Germany’s Longest Bond Goes Negative for First Time

Investors spooked by a revival of trade tensions piled into safe assets on Friday, pushing 30-year German government yields into negative territory for the first time.

The move meant that at one point on Friday effectively all of Germany’s debt—considered the safest in Europe—would require investors to lose money on any bond bought and held to maturity. It reflects deep pessimism about the ability of the economy to generate growth over the coming decades and the expectations of more extreme monetary policy to come.

A rate for 30-year German bonds dipped briefly into negative territory, touching minus 0.002%, according to Tullett Prebon, while 10-year and 20-year bonds also touched record lows during the morning. Yields fall when bond prices rise.

Yields elsewhere also fell, with U.S. 10-year yields down to 1.866% by late afternoon in Europe and the U.S. 30-year yield down at 2.405%.

Markets were jolted when President Trump on Thursday threatened to put tariffs on essentially all Chinese imports, ratcheting up tensions in the trade conflict between Washington and Beijing.

Europe’s economy is caught in the middle. Germany’s export-dependent companies are weakened by falling demand from manufacturers in China, whose economy is also slowing.

Investors were already positioning for a fresh round of interest rate cuts and more bond buying, or quantitative easing, from the European Central Bank, which is trying to stoke an inflation rate that has been persistently below target.

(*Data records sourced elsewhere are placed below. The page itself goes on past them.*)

DFT results

crystal	space group	case	method	remark	result	measured
gamma-MoC(11-20) slab	-	4.4 Å thick	PBEsol	doubtful: it includes the strain energy of another functional's geometry	surface energy 3.83 J/m²	-
Nb2AlC MAX phase	#194	V(Al)^{0} center, 32-atom cell, μi = μi(pure element)	PBE	doubtful	defect formation energy 3.21 eV	-
chalcopyrite CdGeAs2	I-42d	(110) surface, 4.2 Å film	PBE	-	computed band gap 1.01 eV	bulk CdGeAs2 (I-42d): band gap = 0.57 eV
scheelite-type CaMoO4(001) slab	-	8.7 Å thick	PBEsol	doubtful: it includes the strain energy of another functional's geometry	surface energy 0.49 J/m²	-
ordered Ge0.75Si0.25	#156	Ge(i)^{0} center, 32-atom supercell, Ge-rich conditions	PBEsol	doubtful: the cell, or its vacuum, may be too small for this result	defect formation energy 2.51 eV	-
Si4CGe3	Amm2	Sb substituting for Ge (site 2 of 2), 1 in 12	PET-MAD-S 1.6 (machine-learned potential)	-	substitution energy 0.97 eV	-
VSiC2	#160	-	PET-OMat-S (machine-learned potential)	-	elastic constant C44 51.86 GPa	-
ordered W0.5Mo0.5N(11-20) slab	#187	7.1 Å thick	PBEsol	-	surface energy 2.26 J/m²	-
B1 InN(001) slab	-	7.1 Å thick	LDA	doubtful: it includes the strain energy of another functional's geometry	surface energy 1.13 J/m²	-
hcp Al(11-20) slab	-	10.0 Å thick	EAM (force field)	-	surface energy 0.98 J/m²	Al (Fm-3m): mean surface energy = 1.14 J/m² (in ultra high vacuum or helium)
Ge2SiC	#115	Al(Ge) center, site fraction 1/16	r2SCAN	-	lattice constant a 3.544 Å; lattice constant c 5.207 Å; mean distance from the doped site to its 4 nearest neighbours 2.231 Å; change in volume per atom -0.349 %	-
Si2GeC	#115	-	PET-OMat-S (machine-learned potential)	-	bulk modulus 114 GPa	-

Jens Peter Sorensen, chief analyst at Denmark’s

Danske Bank
,

said the squeeze on yields was due to investors scrambling to find anything that produced positive income. “It’s tricky to predict what the floor for the German bund yields is at this point,” he said. “One thing is certain, though: Unless we suddenly get clarity on the U.S.-China tension and Brexit, and see some fiscal spending by countries in the eurozone, this will continue for quite some time.”

Negative rates in theory mean the German government can borrow money from investors and get paid for doing so. But Berlin runs a budget surplus and has no desire to increase spending as other slower-growing European countries would like it to do. Olaf Scholz, Germany’s finance minister, has said recently the government doesn’t need to act as if it is in a crisis.

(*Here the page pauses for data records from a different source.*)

Calculated properties

CrV$_2$CN$_2$ in Fmmm, No. 69
functional: DFT-PBEsol
near-Fermi-level density of states (DOS, window half-width ≈ 0.4 eV): 0.744 states/eV per atom
maximum atom-resolved spin moment: 1.187 μB

Ba$_2$FeNbO$_6$ in P4/mmm, No. 123, initial space group P4/mmm
functional: MACE-MPA-0 (machine-learned potential)
polycrystalline shear modulus in the Voigt-Reuss-Hill approximation: 77.55 GPa
VRH Young's modulus: 196.0 GPa
stiffness matrix element C11: 257.2 GPa
stiffness matrix element C12: 92.04 GPa
stiffness matrix element C13: 92.90 GPa
stiffness matrix element C33: 186.8 GPa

Calculated properties

* InGaZnO<sub>4</sub> (amorphous), O atom (bonded to 2 In, 1 Ga and 1 Zn at 1.89 to 2.19 Å), defect-free, quenched sample 1: r²SCAN (remark: such values missed their lab check; a learned potential made the glass) NQCC C_Q for ¹⁷O 2.57 MHz, η<sub>Q</sub> 0.56
* a-In-Ga-O (cation ratio In:Ga = 2:1), O atom (bonded to 3 In and 1 Ga; 3.59 Å from the defect) at interstitial H (charge +1; as a hydroxyl; nearest metals In at 2.6 Å, In at 2.6 Å, In at 2.9 Å, In at 3.2 Å and Ga at 3.4 Å): HSE06 on r²SCAN geometries (remark: such values missed their lab check; a learned potential made the glass) NQCC C_Q for ¹⁷O -2.03 MHz
* amorphous In-Ga-Zn oxide (In:Ga:Zn = 1:1:4), O atom (bonded to 2 In, 1 Ga and 1 Zn; to 1 In, 1 Ga and 2 Zn without the defect; 2.71 Å from the defect) at interstitial H (charge +1; as a hydroxyl; nearest metals Zn at 2.5 Å, In at 2.6 Å, Ga at 2.7 Å, In at 2.8 Å and Zn at 2.9 Å): LAK on r²SCAN geometries (remark: such values missed their lab check; a learned potential made the glass) NQCC C_Q for ¹⁷O 2.14 MHz
* a-Ga-Zn-O (cation ratio Ga:Zn = 1:2), O atom (bonded to 2 Ga and 1 Zn; 3.29 Å from the defect) at interstitial H (charge -1; as H on metal; nearest metals Zn at 1.7 Å, Zn at 1.7 Å, Zn at 2.6 Å, Ga at 2.6 Å and Zn at 3.4 Å): HSE06 on r²SCAN geometries (remark: such values missed their lab check; a learned potential made the glass; usually not the lowest form at this charge; the sign means little, as η is near 1) NQCC C_Q for ¹⁷O 5.28 MHz
* a-In-Zn-O (cation ratio In:Zn = 2:1), O atom (bonded to 4 In; 3.80 Å from the defect) at interstitial H (charge -1; as a hydroxyl; nearest metals In at 2.5 Å, In at 2.8 Å, In at 2.8 Å, In at 3.1 Å and In at 3.4 Å): HSE06 on r²SCAN geometries (remark: such values missed their lab check; a learned potential made the glass; metals trap two of the electrons, and in HSE06 such forms are almost never as stable as charge +1; includes a lasting rearrangement of the glass) NQCC C_Q for ¹⁷O 2.05 MHz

German Chancellor Angela Merkel after a speech in Dresden on July 15.


Photo:

jens schlueter/Shutterstock

Many in Germany don’t like the ECB’s ultra-low interest rate policies because they worry these hurt savers, undermine insurance companies and banks and discourage more indebted countries from pursuing economic reforms. Germany’s central bank, the Bundesbank, does support the ECB’s QE program, calling it an effective monetary policy tool.

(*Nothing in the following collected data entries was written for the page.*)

First-principles data

rhombohedral Sc$_4$ZrTi$_2$O$_{12}$ [R$\bar{3}$, No. 148] | r2SCAN meta-GGA (remark: doubtful: it includes the strain energy of another functional's geometry) | energy of mixing from Sc4Ti3O12 and Sc4Zr3O12 in the R-3 structure: -4.613 meV/atom
NbSnS3Se [P3m1], neutral Nb interstitial, 24-atom cell | PBE+D3(BJ) | density of states within about 0.4 eV of the Fermi level: 0.538 states/eV per atom
hexagonal Ti$_5$Ge$_3$ [P6$_3$/mcm, No. 193], Hf dopant on a Ti site (8-fold site), substituted fraction x = 1/20 | WC | density of states within about 0.4 eV of the Fermi level: 0.722 states/eV per atom
tetragonal ordered Sn$_{0.125}$Ge$_{0.125}$Si$_{0.75}$ [P$\bar{4}$2m, No. 111], neutral Si-on-Ge antisite, 32-atom supercell, referenced to the pure elements | PET-OMat-S (machine-learned potential) | defect formation energy: -0.03 eV
monoclinic ordered PtGe$_{0.25}$Si$_{0.75}$ [P2$_1$/m, No. 11] | TPSS | density of states within about 0.4 eV of the Fermi level: 0.263 states/eV per atom
monoclinic PdPt$_2$Co$_3$O$_6$ [C2/m, No. 12] | DFT (PBEsol) | density of states within about 0.4 eV of the Fermi level: 0.290 states/eV per atom
orthorhombic Co$_3$Cu$_2$(001) [Immm, No. 71], 6.3 Å slab | r2SCAN meta-GGA | net moment: 1.09 μB/atom
monoclinic ordered NaCl$_{0.6}$Br$_{0.4}$ [C2/m, No. 12] | DFT (PBEsol) | shortest distance between two atoms: 2.768 Å
cubic In$_4$AsN$_3$ [P$\bar{4}$3m, No. 215], Sn dopant on a N site, substituted fraction x = 1/12 | DFT-LDA (remark: doubtful) | net spin moment of the cell: 0.003 μB | largest spin moment on one atom: 0.000 μB
orthorhombic Sn$_2$PbCdSeTe$_3$ [Pmmm, No. 47] | MACE-MPA-0 (machine-learned potential) | volume: 31.0 Å³/atom
wurtzite AlP [P63mc] | r2SCAN+D3(BJ)-ATM | elastic constant C44: 40.88 GPa
trigonal ordered Mg$_{0.25}$Cd$_{0.25}$Zn$_{0.5}$O [P3m1, No. 156] | DFT (PBE) | lattice constant a: 3.355 Å | lattice constant c: 21.95 Å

Another factor weighing on bond yields is a scarcity of supply, which is why the expectation of increased demand from another round of ECB bond buying has such a powerful effect. Germany’s federal government has about €125 billion ($138 billion) of outstanding tradable debt with maturities of more than 20 years, according to Bundesbank data. The U.S. in contrast has about $1.8 trillion of tradable debt with maturities greater than 20 years.

“It is certainly not going to end here,” said Jan von Gerich, chief analyst atNordea Bank in Finland. He highlighted the weakening European growth outlook, underscored by a poor set of manufacturing survey data for July from France, Germany, Italy and Spain, as well as rising global political uncertainties and investors’ desperate hunt for yield.

“Yields will remain very low in the euro area for a long time, especially now that the U.S. rate cycle has also turned.”

Even before this week’s leg down in yields, nearly a quarter of all global bonds outstanding—government and corporate—sported negative yields, up from 16% at the beginning of the year, according to Bank of America Merrill Lynch.

In some ways, German yields are catching up with Switzerland, whose 30-year bonds first went negative in the summer of 2016. The Swiss 30-year yield has been negative for most of July and hit a record low of minus 0.302% Friday, according to Tradeweb.

Swiss yields are lower in part because the country’s interest rates are lower: Already at minus 0.75% versus minus 0.4% for the eurozone. But if the ECB cuts its rates further as expected, Switzerland is likely to follow, according to analysts, likely pushing its debt yields even more deeply negative.

A German bond due to mature in August 2048, the closest bond outstanding to a 30-year rate, traded with a yield as low as minus 0.004% on Friday, according to Tradeweb, before recovering to be back in positive territory late on Friday. The German 25-year bond, which has been consistently in negative territory for the past week, was at minus 0.067%.

Other European government bond yields have also been squeezed: French government debt has negative yields out to 10 years, while Dutch bonds are negative out to 20 years.